§ Problem 1
According to the tribunal order, on what date was the order pronounced?
§ Problem 2
List every person named in the tribunal order as a member of the bench or as a representative of either party.

§ Excerpt to read
IN THE INCOME TAX APPELLATE TRIBUNAL
DELHI BENCH: `B' NEW DELHI
BEFORE SHRI J. S. REDDY, ACCOUNTANT MEMBER
AND
SHRI C. M. GARG, JUDICIAL MEMBER
I.T.A .No.-2846/Del/2012
(ASSESSMENT YEAR-2007-08)
ACIT Vs. Conviva Technologies Ltd.
Circle-3(1) Aravail Crescent, 1
New Delhi. Nelson Mandela Road,
New Delhi.
PAN:AABCB0102A
(APPELLANT) (RESPONDENT)
Revenue by:-Smt. Poonam Khaira Sidhu, CIT. DR
Smt. Parwinder Kaur, Sr. DR
Assessee by:- Sh. Anil Bhalla, CA
Date of hearing: 16/02/2015
Date of pronouncement: 23/03/2015
ORDER
PER C. M. GARG, JM.
This appeal has been has been preferred by the Revenue against the order
of CIT (Appeals)- VI, New Delhi vide dated 14.03.2012 in Appeal No.307/09-
10 for Assessment Year 2007-08.
2. The Revenue has raised following grounds in this appeal read as under:
"1. The Ld. CIT(A) has erred on facts and in law in
deleting the disallowance of provision for warranty
expenses amounting to Rs.4,00,978/- on the ground
that the same is unascertained liability.
I.T.A .No.-2846/Del/2012 2
2. The Ld. CIT(A) has erred on facts and in law in
deleting the disallowance of Software service charge
amounting to Rs.12,38,26,881/- as no details were
provided.

§ Records provided
Computed values

formula, system, method, remark, log10 of the uptake rate ratio of Mo(110) to AlN at 250 °C, log10 of the uptake rate ratio of Mo(110) to AlN at 400 °C, log10 of the uptake rate ratio of Mo(110) to AlN at 550 °C
bare Mo(110) vs. AlN(0001) with θ(NH2) = 0.75 and θ(NH3) = 0.25 per top Al atom, "initial uptake of MoF6 with no inhibitor, under 10 Pa of precursor", transition-state theory on rev-vdW-DF2//r2SCAN+rVV10 (no better than guessing on published processes), "this method missed its lab check on sticking probabilities; first steps on ideal surfaces, not a film's selectivity; this approach missed its lab check on selectivity; uptake on AlN may be too low; uptake on Mo(110) may be too high", 7.5, 6.9, 6.4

First-principles data

Q: What does r²SCAN+rVV10 give for the reaction P-O + NH3 → P-NH2 + H-O of one molecule with one P-O bond in P-doped amorphous SiO2 (PSG) with eight Si atoms for every P atom (simulation cell Si32P4O74) (unreacted molecule beside one P–O bond (1.59 Å, chosen for a low saddle-point energy), P under attack 4-fold coordinated by O, leaving O 2-fold by P at 132° to the bond) (remark: the glass is a bond-switching model)?
A: The internuclear distance r between the attacked phosphorus and the leaving oxygen is 1.59 Å, the d(P–N) between the attacked atom and the N from the molecule is 3.79 Å, the distance of the transferred hydrogen atom from the molecule's nitrogen atom is 1.02 Å and the distance between the leaving-group oxygen and the transferring hydrogen is 3.35 Å.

formula & space group & functional & result \\
\hline
CoSbS & P213 & r²SCAN & average QTAIM charge of Co 0.22 e; average QTAIM charge of Sb 0.59 e; average QTAIM charge of S -0.80 e \\
BaRhZn3 & Imma & r²SCAN & average QTAIM charge of Ba 1.27 e; average QTAIM charge of Rh -1.09 e; average QTAIM charge of Zn -0.06 e \\
ScNiZn4 & Pmma & r²SCAN & average QTAIM charge of Sc 1.54 e; average QTAIM charge of Ni -0.75 e; average QTAIM charge of Zn -0.20 e \\
C12H16Br2CuN8 & C2/c & r2SCAN+rVV10 & average QTAIM charge of Cu 1.12 e; average QTAIM charge of C 0.62 e; average QTAIM charge of N -1.33 e; average QTAIM charge of H 0.22 e; average QTAIM charge of Br -0.74 e \\
Sc2Pt2Zn & Immm & r²SCAN & average QTAIM charge of Sc 1.64 e; average QTAIM charge of Pt -1.70 e; average QTAIM charge of Zn 0.11 e \\
KGaH4 & Pnma & r²SCAN & average QTAIM charge of K 0.85 e; average QTAIM charge of Ga 1.05 e; average QTAIM charge of H -0.48 e \\
Nb2Pd3 & I4/mmm & r²SCAN & average QTAIM charge of Nb 0.99 e; average QTAIM charge of Pd -0.66 e \\
KCe2CuSe4 & Cmcm & r2SCAN+rVV10 & average QTAIM charge of K 0.83 e; average QTAIM charge of Ce 1.78 e; average QTAIM charge of Cu 0.34 e; average QTAIM charge of Se -1.18 e \\
Ca2Au5Ga3 & Cmc21 & r²SCAN & average QTAIM charge of Ca 1.43 e; average QTAIM charge of Au -0.82 e; average QTAIM charge of Ga 0.40 e \\
Rb3Fe2H9 & P63/mmc & r²SCAN & average QTAIM charge of Rb 0.82 e; average QTAIM charge of Fe 0.71 e; average QTAIM charge of H -0.43 e \\
Ca3BiN & P63/mmc & r2SCAN+rVV10 & average QTAIM charge of Ca 1.36 e; average QTAIM charge of Bi -2.11 e; average QTAIM charge of N -1.96 e \\
CrCmTeO6 & P-31c & r2SCAN+U & average QTAIM charge of Cr 1.89 e; ⟨q_Bader⟩(Cm) 2.28 e; average QTAIM charge of Te 3.42 e; average QTAIM charge of O -1.26 e \\
Mg10Ir19B16 & I-43m & r²SCAN & average QTAIM charge of Mg 1.65 e; average QTAIM charge of Ir -0.94 e; average QTAIM charge of B 0.08 e \\
In2Sn & I4/mmm & r²SCAN & average QTAIM charge of In 0.05 e; average QTAIM charge of Sn -0.09 e \\
CsNaPuCl6 & P-31c & r2SCAN+U & average QTAIM charge of Cs 0.91 e; average QTAIM charge of Na 0.89 e; average QTAIM charge of Pu 2.31 e; average QTAIM charge of Cl -0.69 e \\
Ca6RhAu2 & P-62m & r²SCAN & average QTAIM charge of Ca 1.25 e; average QTAIM charge of Rh -2.99 e; average QTAIM charge of Au -2.25 e \\
CaBiNiO5 & P21/c & r2SCAN+U & average QTAIM charge of Ca 1.64 e; average QTAIM charge of Bi 2.54 e; average QTAIM charge of Ni 1.55 e; average QTAIM charge of O -1.15 e \\
TlVO2(SO4)·3H2O & P21 & r²SCAN & average QTAIM charge of Tl 0.89 e; average QTAIM charge of V 2.30 e; average QTAIM charge of H 0.64 e; average QTAIM charge of S 4.08 e; average QTAIM charge of O -1.23 e \\
Sc2TaPt9 & P4/mmm & r²SCAN & average QTAIM charge of Sc 1.72 e; average QTAIM charge of Ta 1.88 e; average QTAIM charge of Pt -0.59 e \\
hexagonal GeSb4Te7 & P-3m1 & r2SCAN+rVV10 & average QTAIM charge of Ge 0.44 e; average QTAIM charge of Sb 0.59 e; average QTAIM charge of Te -0.40 e \\
Ca2Ni4ZnP3 & P-4m2 & r²SCAN & average QTAIM charge of Ca 1.38 e; average QTAIM charge of Ni -0.13 e; average QTAIM charge of Zn 0.20 e; average QTAIM charge of P -0.82 e \\
Y6Zn23P & Fm-3m & r²SCAN & average QTAIM charge of Y 1.62 e; average QTAIM charge of Zn -0.34 e; average QTAIM charge of P -1.97 e \\
CuNpCl6 & C2/m & r2SCAN+U+rVV10 & average QTAIM charge of Cu 1.01 e; average QTAIM charge of Np 2.32 e; average QTAIM charge of Cl -0.56 e \\
La3ONSe2 & C2/m & r²SCAN & average QTAIM charge of La 1.91 e; average QTAIM charge of O -1.37 e; average QTAIM charge of N -1.70 e; average QTAIM charge of Se -1.33 e \\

[r²SCAN+rVV10] NaCu2ZrCl8 [P-1]: effective hole mass along a direction 7° from the a axis = 4.1 m0, hole effective mass at 16° from the b axis = 11 m0, m_h at 15° to the (001) plane normal = 19 m0
[DFT-r2SCAN] Cu2(HF)2(HF2)F2 [C2/c, no. 15]: m_h at 19° to the (001) plane normal = 13 m0
[DFT-r2SCAN] Rb3YF6 [I4/mmm, no. 139]: ab-plane hole mass = 1.3 m0
[r²SCAN+rVV10] Hg3GeTe2F6 [P-3m1, no. 164]: ab-plane hole mass = 1.1 m0, effective mass of holes in the c direction = 5.4 m0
DFT results

r2SCAN+U predicts that LiSr₈Cu₃(AsO₄)₇(ClO₄) (P1) has a magnetic moment of 0.00 μ_B/atom.
r2SCANh gives K2NiF4-type Sr₂TiO₄ a magnetic moment of 0.00 μ_B/atom.
r²SCAN predicts that alluaudite-type Na₃In₂(PO₄)₃ has a magnetic moment of 0.00 μ_B/atom.
r2SCAN+rVV10 gives Mg₅Cd₃Hf₃SnO₁₆ (P1) a magnetic moment of 0.00 μ_B/atom.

Computed values

When vanadium tungsten niobium sulfide (VW2NbS8) (P3m1) ((0001)-plane biaxial strain: +2.25%, cell clamped out of plane) is calculated with vdW-DF2, the highest spin magnetic moment among all atomic sites is 0.884 μ_B.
First-principles data

At the r²SCAN-L level, CdAl₂Te₂Se₂ (C2, no. 5) shows an electron effective mass of 0.22 m_e.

DFT results

Crystal; Space group; Theory; Remark; Result
PtS6Cl2; P-1; r²SCAN+rVV10; -; "field gradient Vzz (Cl) 22.4 ×10²¹ V/m²; field gradient's asymmetry (Cl) 0.07; quadrupole coupling size (Cl) 44.2 MHz; highest NQR line (Cl) 22.1 MHz"
half-Heusler TbNiSb; F-43m; r²SCAN shifted to the HSE06 gap; 4f levels left out; "refractive index at long wavelengths 4.00; electronic permittivity 16.0; refractive index at 589 nm 4.42; onset of direct absorption at 1 per μm 1.54 eV; calculated onset above band gap 1.08 eV; onset of direct absorption at 10 per μm 1.58 eV"
calcium rhodium phosphide (Ca2RhP); Amm2; r2SCAN meta-GGA; -; "plasma frequency 2.06 eV; rms Fermi velocity 3.57 ×10⁵ m/s; resistivity times mean free path 44.3 ×10⁻¹⁶ Ω m²; lowest plasma frequency 1.47 eV; highest plasma frequency 2.88 eV; resistivity times mean free path along best axis 23.3 ×10⁻¹⁶ Ω m²"
lanthanum palladium fluoride (LaPdF7); P21/c; r²SCAN shifted to the HSE06 gap; -; "refractive index at long wavelengths 1.67; electronic permittivity 2.78; refractive index at 589 nm 1.70; birefringence at long wavelengths 0.021; birefringence at 589 nm 0.023; Abbe number 31"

{"compound": "Mo(110) (clean surface)", "system": "surface Mo atom (bonded to 10 Mo, and to Ru of the adsorbate; 0.1 Å above the adsorbate-free surface's top heavy atom) beside intact adsorbed (2,4-dimethylpentadienyl)(ethylcyclopentadienyl)ruthenium, θ = 0.89 nm⁻²", "method": "r²SCAN on r²SCAN+rVV10 geometries", "remark": "partly dissociated, with a bond stretched by over 18%", "Bader charge of Mo (ground state) [e]": 0.07, "Bader charge of Mo (with the core hole, counting its charge) [e]": -0.35}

First-principles data

| formula | space group | case | functional | volume [Å³/atom] |
|---|---|---|---|---|
| In2Sc2P3F3 | C2, monoclinic | ε_[010] = +1.5%, uniaxial | r²SCAN | 20.4 |
| Ba2GaVO6 | Fm-3m | - | HSE06 | 12.2 |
DFT results

Calculations on La3Co2Ga3 [Cmcm] with DFT (r2SCAN) yield a density of 7.08 g/cm³, an energy above competing phases of 105 meV/atom, a cohesive energy of 4.13 eV/atom and a states at Fermi level of 0.61 per eV per atom.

Calculated properties

MnNiGa2 (space group C2/m) by DFT (r2SCAN) -> calculated band gap 0.0 eV
orthorhombic U2MnO6 (space group No. 71) by hybrid DFT (HSE06) -> calculated band gap 2.6 eV
Rb6Mg5Br2Cl14 (space group I4mm) by evGW0 -> calculated band gap 7.2 eV
orthorhombic Lu2SeS2 (space group No. 71) by r2SCAN+rVV10 -> calculated band gap 2.0 eV
Na2InGaGe4N8 (space group P-4) by hybrid DFT (HSE06) -> calculated band gap 2.8 eV
Hg3ZnF4 (space group P21/c) by hybrid DFT (HSE06) -> calculated band gap 2.4 eV
monoclinic Be13C5N2 (space group No. 5) by DFT (r2SCAN) -> calculated band gap 1.8 eV
Al34(NH)4(NH2)N31 (space group Cm) by hybrid DFT (HSE06) -> calculated band gap 5.1 eV
orthorhombic GdBO3 (space group No. 62) by hybrid DFT (HSE06) -> calculated band gap 6.5 eV
orthorhombic AlNdCaO4 (space group No. 65) by DFT (r2SCAN) (remark: 4f levels left out) -> calculated band gap 3.7 eV
rhombohedral Al2Ba3Te6 (space group No. 167) by hybrid DFT (HSE06) -> calculated band gap 2.6 eV
monoclinic OsC2O2I2 (space group No. 14) by hybrid DFT (HSE06) -> calculated band gap 3.3 eV
BiCuOS (space group P4/nmm) by hybrid DFT (HSE06) -> calculated band gap 1.5 eV; vs experiment: band gap = 1.07 eV (approximate)
trigonal Ag3O (space group No. 162) by hybrid DFT (HSE06) -> calculated band gap 0.0 eV
trigonal Th2CsAs2P (space group No. 156) by HSE06 with spin-orbit coupling -> calculated band gap 1.1 eV
orthorhombic ZnMgAs2 (space group No. 29) by hybrid DFT (HSE06) -> calculated band gap 1.0 eV
Al2PuN3 (space group Cmc21) by hybrid DFT (HSE06) -> calculated band gap 1.6 eV
rhombohedral W6TeI10 (space group No. 155) by r2SCAN+rVV10 -> calculated band gap 1.8 eV
LiTa5O13 (space group Pmc21) by hybrid DFT (HSE06) -> calculated band gap 3.9 eV
trigonal MoHfNa2O6 (space group No. 163) by DFT (r2SCAN) -> calculated band gap 3.1 eV
cubic Ga3ZnLiAs4 (space group No. 215) by r2SCAN+rVV10 -> calculated band gap 0.8 eV
cubic PaTlO3 (space group No. 227) by DFT (r2SCAN) -> calculated band gap 1.2 eV
alpha-AlLiO2 by DD-r2SCANH -> calculated band gap 10.7 eV
monoclinic Ca16Si7PoO32 (space group No. 6) by PBE0 -> calculated band gap 5.1 eV
tetragonal Ni2NbSi2 (space group No. 139) by DFT (r2SCAN) -> calculated band gap 0.0 eV
tetragonal Be3MgTe4 (space group No. 121) by hybrid DFT (HSE06) -> calculated band gap 2.8 eV
Ba9Pd6O2 (space group R-3) by DFT (PBEsol) -> calculated band gap 0.0 eV
KAl(CN2)2 (space group P-4n2) by hybrid DFT (HSE06) -> calculated band gap 4.8 eV
triclinic Sn14Ti4RhBiO40 (space group No. 2) by r2SCANh -> calculated band gap 1.5 eV
monoclinic TaTi7Hf3GdO24 (space group No. 6) by hybrid DFT (HSE06) -> calculated band gap 4.8 eV
monoclinic AuGd15Ca8O32 (space group No. 12) by hybrid DFT (HSE06) -> calculated band gap 3.2 eV
Nb3C2 (space group Fddd) by DFT (r2SCAN) -> calculated band gap 0.0 eV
| Formula | Space group | Method | Lowest zone-centre optic mode frequency (negative when imaginary) [1/cm] |
|---|---|---|---|
| Al₄Ni₅Ta | P4/mmm | r²SCAN | 81.03 |
| CaIr₃Ti₂ | P4/mmm | GGA-PBEsol | 64.85 |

First-principles data

formula & space group & functional & bulk modulus [GPa] \\
\hline
pyrite-type CdO$_{2}$ & - & DFT (r2SCAN) & 126 \\
Pr-Pd-Cd compound Pr$_{2}$Pd$_{2}$Cd & P4/mbm & DFT (r2SCAN) & 77 \\
Ra$_{4}$ZrO$_{6}$ (radium zirconium oxide) & R$\bar{3}$c & DFT (r2SCAN) & 75 \\
LiCu$_{3}$S$_{3}$ (lithium copper sulfide) & R$\bar{3}$ & DFT (r2SCAN) & 52 \\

[HSE06] Mn4Pd3Pt [No. 139], -2.4% [100] uniaxial strain: calculated band gap = 0.0 eV
[HSE06] Ni2Ir3Co3Si4 [No. 121]: calculated band gap = 0.0 eV
[HSE06] MgCd4Se2Te3 [I-4m2]: calculated band gap = 1.6 eV
[vdW-DF3-opt1] AlSeI [No. 12]: calculated band gap = 1.7 eV
[r2SCANh] AuCuSc2O4 [P-6m2], at 4 GPa: calculated band gap = 3.2 eV
[HSE06+D3(BJ)] LiSeO3F [No. 12]: calculated band gap = 6.1 eV
[LDA] trigonal barium disilicide [No. 164], -0.75% biaxial strain parallel to (11-20): calculated band gap = 0.0 eV; vs experiment: unstrained BaSi2 (phase not stated): band gap 1.3 eV (approximate value)
[HSE06] CuAgF6 [No. 149]: calculated band gap = 2.2 eV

Q: What does HSE06 on r2SCAN+rVV10 geometries give for an anatase TiO$_2$/SnO$_2$ (001) superlattice (alternating 1 and 1 cation planes, zero stress) (remark: not checked against measurements)?
A: The energy relative to 0.5 anatase TiO2 + 0.5 rutile SnO2 is 224.4 meV per formula unit.

Q: What does r2SCAN+rVV10 give for the 6-cation-layer free-standing (10-10) slab of hexagonal wurtzite AlN (P63mc) (adsorbate-free (3 × 2) surface unit cell) (remark: not checked against measurements)?
A: The mean cation Bader charge in cation layer 1 (counted from the surface, mean of both faces) is 2.38 e, the mean cation Bader charge in cation layer 2 (counted from the surface, mean of both faces) is 2.41 e and the mean cation Bader charge in cation layer 3 (counted from the surface, mean of both faces) is 2.42 e.

Task: estimate the transition-state theory on CCSD(T)//PBE0-D3(BJ) result for the gas-phase reaction TaF4(NiPr2) → TaF4(NHiPr) + propene (remark: not checked against measurements).
Answer: log10 of the high-pressure rate constant in s⁻¹ (200 °C) -13.9, log10 of the high-pressure rate constant in s⁻¹ (300 °C) -9.0 and log10 of the high-pressure rate constant in s⁻¹ (400 °C) -5.6

Q: What does rev-vdW-DF2//r2SCAN+rVV10 give for the reaction O(g) → O(surface) on clean Cu(111) surface after uptake of 13.7 O atoms/nm² (in-plane supercell area: 0.66 nm2) (remark: r2SCAN+rVV10 missed its lab check; a rebuilt layer, which a real surface needn't reach)?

§ Task response 1
23/03/2015

§ Task response 2
Shri J. S. Reddy, Accountant Member
Shri C. M. Garg, Judicial Member
Smt. Poonam Khaira Sidhu, CIT. DR (for the Revenue)
Smt. Parwinder Kaur, Sr. DR (for the Revenue)
Sh. Anil Bhalla, CA (for the Assessee)